Thursday, August 18, 2011

Thrown In The Dog House

We've all heard people talk about being in the dog house. Often times, it is a joke amongst friends but in many situations, this is real life.

Growing up in my house, you either followed the law of the land, or you were thrown in the doghouse, so to speak. No, it was not a physical dog house but a hypothetical one. It easily could have been real though. The law of the land was the rules that were made up on the spot, to keep you in line, force you to do something against your will, or for the amusement and enjoyment of the king. It is important to note that these rules were ever changing, and many times you did not know about them, until they were enacted against the offense you committed.

Before I mislead you to think that these were major wrongs that you committed in life, they were nothing of the sort! In fact, if one didn't put shirts on a hanger correctly (with the hanger pointing a certain direction) or if you didn't fold towels correctly and without error, these were considered major offenses. There were many rules that we had to follow and often we were literally beat for not following these things. It didn't matter what age you were, or how good you had been for days before these things happened. The only thing that mattered, was that the king found a way to show you who was boss!

So, let's get back to the doghouse. If you had committed an offense that the king deemed bad enough, the remainder of the family would be instinctively instructed to throw that person in the doghouse. Let me make it clear, that at no time were words exchanged so that all family members knew that someone was in the doghouse. It was up to each one to just "sense" and "know" that this punishment was to be followed, without question. If you violated the punishment given by the king to the person in the doghouse, it meant you were now in the doghouse and they were given freedom.

I'll explain a little further about the doghouse. If you were in the doghouse in my family, no one would speak to you unless it was of utmost importance. An example might be, "the house is on fire," and then it would be appropriate to speak to that person. Otherwise, unless you wanted to be in the doghouse and given the silent treatment, you avoided that person as well. This could go on for hours, or days or even weeks, depending upon what the king felt was appropriate in his judgment. The only thing that would end the sentence early was if someone else committed an offense to end up in the doghouse.

******************************

→ **What this task involves**
Decide whether each of these statements agrees with the text about the doghouse above, answering yes or no and quoting the words that settle it.
1. The doghouse in the writer's childhood home was a physical structure.
2. Failing to fold towels correctly was treated as a major offense.
3. Being in the doghouse could last for weeks.

→ **Provided material**
******************************

Output of a DFT surrogate for materials that may not exist (not simulated directly).

* Ca$_{2}$S$_{9}$Sc$_{6}$(2$\bar{1}$$\bar{1}$2) (P$\bar{3}$1m, no. 162): ML-DFT-r2SCAN specific surface energy 0.60 J/m^2
* Cd5Te4Se (R3m), (11-20) surface: ML-r2SCAN+rVV10 specific surface energy 0.35 J/m^2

******************************

→ **Response area**
1. No: "it was not a physical dog house but a hypothetical one"
2. Yes: "if you didn't fold towels correctly and without error, these were considered major offenses"
3. Yes: "This could go on for hours, or days or even weeks"